Stokes’ theorem translates between the flux integral of surface S to a line integral around the boundary of S . Therefore, the theorem allows us to compute surface integrals or line integrals that would ordinarily be quite difficult by translating the line integral into a surface integral or vice versa. We now study some examples of each kind of translation.

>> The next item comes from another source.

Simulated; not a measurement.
{"formula": "La7Mo7O30", "space_group": "R-3", "property": "relaxed structure and formation energy", "method": {"name": "r²SCAN+U (U = 2.7 eV on Mo)", "program": "dft", "known_error": "On oxides and halides with a U in our tests, it missed measured formation enthalpies by 0.03 eV per atom and volumes by 1% on average. Its competing phases and elements may have used one too. Put on one zero, their energies agreed within 0.13 meV per atom in nine of ten, but about one magnetic run in fifty ended in another state."}, "notes": ["DFT took every step of the relaxation. No distortion of lower symmetry was looked for, except any that an order of spins or orbitals brings, so the crystal may be unstable against one.", "The hull is built from a list of measured and predicted phases of these elements, in the same method. Most of those were relaxed by a learned potential and then loosely by DFT, which in a few left the potential's cell as it was.", "The energies of the metals with a U, and of O₂, F₂ and Cl₂, each have a shift that is fitted to measured formation enthalpies.", "A label such as La1 counts that element's sites, in the structure's order.", "The formation energy is relative to double hcp La, Mo's fitted energy and O₂'s fitted energy.", "Our list of phases has no other structure of this formula, so none was compared.", "The gap in r²SCAN+U may be too narrow, but a U on Mo or W can also open a gap in a crystal that is really a metal.", "r²SCAN+U can choose the wrong magnetic order, or give one to a crystal that really has none."], "caution": "Some of these results are doubtful; see the notes after them.", "values": {"formation_energy_eV_per_atom": -2.844, "energy_above_hull_meV_per_atom": 1, "band_gap_eV": 1.07, "gap_is_direct": false, "least_direct_gap_eV": 1.12, "density_g_per_cm3": 6.09, "volume_Å3_per_atom": 13.16, "magnetic_order": "ferromagnetic", "kind_of_order_is_decided_in_this_method": false, "net_moment_μB_per_formula_unit": 3.0, "dimensions_of_bonding": 3, "is_polar": false, "nearest_neighbours_Å": {"Mo–O": 1.78, "La–O": 2.45}, "neighbours": {"La1": "12 O (6 at 2.62 and 6 at 2.66 Å) [LaO₁₂ icosahedron]", "La2": "9 O at 2.45 to 2.93 Å [2 more O at 3.32 to 3.39 Å]", "Mo1": "6 O at 2.12 Å [MoO₆ octahedron, angles 84 to 96°]", "Mo2": "6 O at 1.78 to 2.26 Å [MoO₆ octahedron, uneven bonds, angles 78 to 106°]", "O1": "2 Mo at 2.08 and 2.12 Å (143° apart) and 2 La at 2.49 and 2.66 Å", "O2 and O5": "1 Mo at 1.82 Å and 2 La at 2.45 to 2.56 Å", "O3": "1 Mo at 1.78 Å and 3 La (1 at 2.55, 1 at 2.87 and 1 at 2.93 Å)", "O4": "2 Mo at 1.92 and 2.26 Å (150° apart) and 2 La at 2.50 and 2.62 Å"}, "shortest_distances_of_other_pairs_Å": {"La–Mo": 3.44, "Mo–Mo": 3.99}, "lowest_mixture_of_other_formulas": [{"formula": "La2Mo2O9", "space_group": "P-1", "share_of_atoms": 0.591, "formation_energy_eV_per_atom": -2.823, "structure_is_by_analogy": true}, {"formula": "La2MoO6", "space_group": "I4_1/acd", "share_of_atoms": 0.307, "formation_energy_eV_per_atom": -3.151, "structure_is_from": "the Materials Project"}, {"formula": "MoO2", "space_group": "P4_2/mnm", "share_of_atoms": 0.102, "formation_energy_eV_per_atom": -2.052, "structure_is_from": "the Materials Project"}], "energy_above_that_mixture_meV_per_atom": 1}, "structure": {"cell": {"a": 17.081, "c": 6.873}, "sites": [["La", "3a", 0, 0, 0], ["La", "18f", 0.0137, 0.2168, 0.3295], ["Mo", "3b", 0, 0, 0.5], ["Mo", "18f", 0.0088, 0.1965, 0.8292], ["O", "18f", 0.0373, 0.9279, 0.3048], ["O", "18f", 0.0421, 0.4224, 0.6622], ["O", "18f", 0.0522, 0.5936, 0.9737], ["O", "18f", 0.0557, 0.8831, 0.9595], ["O", "18f", 0.0952, 0.2391, 0.6397]], "relaxed_in": "r²SCAN+U (U = 2.7 eV on Mo)", "before_relaxation": {"source": "a calculated one from the Materials Project", "space_group": "R-3", "cell": {"a": 17.26, "c": 6.938}, "sites": [["La", "3a", 0, 0, 0], ["La", "18f", 0.0123, 0.2183, 0.3272], ["Mo", "3b", 0, 0, 0.5], ["Mo", "18f", 0.0098, 0.1947, 0.8277], ["O", "18f", 0.0397, 0.9298, 0.301], ["O", "18f", 0.0423, 0.4236, 0.6622], ["O", "18f", 0.052, 0.5948, 0.9728], ["O", "18f", 0.0562, 0.8836, 0.954], ["O", "18f", 0.0948, 0.2376, 0.6322]]}}, "notes_on_the_results": {"notes": ["Another state ties with parallel spins, which are shown by convention.", "The lowest orders that were compared lie within 1 meV per magnetic atom of each other, so in this method the crystal would order only below about 10 K, if at all, unless other pairs of spins couple more strongly.", "Through its 12 O, La1 shares faces with 8 Mo, and edges with 6 La. Through its 9 O, La2 shares edges with 6 La and 4 Mo, and corners with 3 Mo. Through its 6 O, Mo1 shares faces with 2 La, and corners with 6 La and 6 Mo (Mo–O–Mo 143°). Through its 6 O, Mo2 shares a face with 1 La, edges with 4 La, and corners with 2 La and 3 Mo (Mo–O–Mo 143 to 150°).", "Started from a learned potential's guess instead, DFT ends with 6 of the 44 atoms over 0.15 Å from the places that are given, by up to 0.26 Å for O, and with other spins. That is 59 meV higher for all 44 atoms together, though on another k-mesh.", "The relaxed crystal is itself among the listed phases, one from the Materials Project, and the Materials Project or the COD lists a sample in its space group.", "The magnetic order is undecided, since the lowest states are too close to rank with confidence.", "The gap depends on the order: in r²SCAN+U and on the same k-points, another state, with opposed spins and no net moment, has a gap that is 0.07 eV wider.", "Occupations of the d shells' natural orbitals, out of 1 for each spin, with U = 2.7 eV on Mo: Mo1, majority 0.96 × 2, 0.94, 0.30 × 2 and minority 0.26 × 2, 0.13, 0.10 × 2; Mo2, majority 0.42, 0.41, 0.38, 0.37 × 2 and minority 0.42, 0.41, 0.37 × 2, 0.36.", "The band gap is indirect, from the zone-boundary point k = (0, 1, 0.5) to Γ. Both edges of the gap belong to the majority spin. The least direct gap within one spin lies at Γ. Here k is in the reciprocal axes of the conventional cell."]}, "run_times": {"relaxation_and_ground_state": ["The learned potential PET-MAD, first guess at the structure, which DFT may not use (44 atoms): 14 s on 4 vCPUs (Intel Xeon).", "r²SCAN+U single point (44 atoms, 20 k-points, spin-polarised): 22 s on 16 vCPUs (AMD EPYC).", "r²SCAN+U single point, 4 runs (44 atoms, 20 k-points): from 35 s (light settings) to 6.7 min (spin-polarised) on 4 vCPUs, summing to 18 min.", "r²SCAN+U search for the lowest filling of the orbitals, 2 runs (44 atoms, spin-polarised, light settings): 2.0 min (8 k-points) and 14 min (5 k-points) on 4 vCPUs.", "r²SCAN+U search for the lowest filling of the orbitals (44 atoms, 8 k-points, spin-polarised, light settings): 7.4 min on 16 vCPUs (AMD EPYC).", "r²SCAN+U single point, 38 runs: from 10 s (44 atoms, 20 k-points, spin-polarised) to 3.6 min (88 atoms, 48 k-points, spin-polarised) on 16 vCPUs (AMD EPYC), summing to 43 min.", "r²SCAN+U single point, 4 runs (44 atoms, spin-polarised): from 28 s (12 k-points, light settings) to 4.0 min (36 k-points) on 4 vCPUs, summing to 8.7 min.", "r²SCAN+U single point (44 atoms, 96 k-points, spin-polarised): 6 s on one H100 GPU.", "r²SCAN+U relaxation, 3 runs (44 atoms, spin-polarised): from 82 s (3×3×3 k-mesh, 10 steps) to 8.0 min (112 k-points, 16 steps) on 16 vCPUs (AMD EPYC), summing to 12 min.", "r²SCAN+U relaxation (44 atoms, 20 k-points, spin-polarised, 5 steps): 79 s on 4 vCPUs (Intel Xeon 6975P-C).", "r²SCAN+U single point with band energies, 2 runs (44 atoms, 108 k-points, spin-polarised): 64 s (bands at 33 k-points) and 90 s (bands at 25 k-points) on 16 vCPUs (AMD EPYC).", "Together these used 20 vCPU-hours and 6 s of an H100."]}}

Calculating a surface integral

Calculate surface integral ${\displaystyle {\iint }_S\text{curl}\text{F}·d\text{S}},$ where S is the surface, oriented outward, in [link] and $\text{F}=⟨z,2xy,x+y⟩.$

Note that to calculate ${\displaystyle {\iint }_S\text{curl}\text{F}·d\text{S}}$ without using Stokes’ theorem, we would need to use [link] . Use of this equation requires a parameterization of S . Surface S is complicated enough that it would be extremely difficult to find a parameterization. Therefore, the methods we have learned in previous sections are not useful for this problem. Instead, we use Stokes’ theorem, noting that the boundary C of the surface is merely a single circle with radius 1.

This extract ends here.